Where the log entries go also largely depend on your syslog configuration, but if it is not particularly configured to log to a different stream for your imap server, it should be in the default syslog.
You might want to investigate /var/log.
This might be of some help in figuring out where your imap log files are:
# find /var/log | xargs grep imap
Mine are kept in /var/log/mail.log
, which is how I configured it.
For courrier imap, for instance, the LOGIN entries look like this
Jul 2 17:23:15 servername imapd-ssl: LOGIN, user=username@host.com, ip=[::ffff:192.168.148.120], protocol=IMAP
Where, of course, username@host.com
is the account name. I use vpopmail, your mileage may vary. But here we see that the IP address is the 8th column (separated by space(s)) in the log.

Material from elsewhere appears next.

| crystal | symmetry | system | functional | remark | result |
|---|---|---|---|---|---|
| Al$_2$BiO$_3$F$_3$ | P6$_3$cm | - | r²SCAN+D4 | - | K$_0$ 76 GPa |
| Al$_3$IrTa$_2$ | Cmcm | - | r2SCAN | - | formation enthalpy -0.64 eV/atom |
| ScZn3As3 | P63mc | - | r2SCAN | - | magnetization M 0.00 μB per atom |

To easily compile a list of IPs that accessed your account with courrier-imap, you could do something like this:
# grep "LOGIN" mail.log | grep "username@host.com" | awk '{ print $8 }' | sort | uniq
ip=[::ffff:172.16.64.XX],
ip=[::ffff:172.16.64.XY],
ip=[::ffff:172.16.64.YZ],
ip=[::ffff:209.5.XX.XX],
ip=[::ffff:24.114.XZ.XY],
ip=[::ffff:24.114.XX.XY],
ip=[::ffff:24.114.YY.ZZ],
Of course replace the expression in grep, the log file, the username and the column field in awk with ones fitting of your imap server.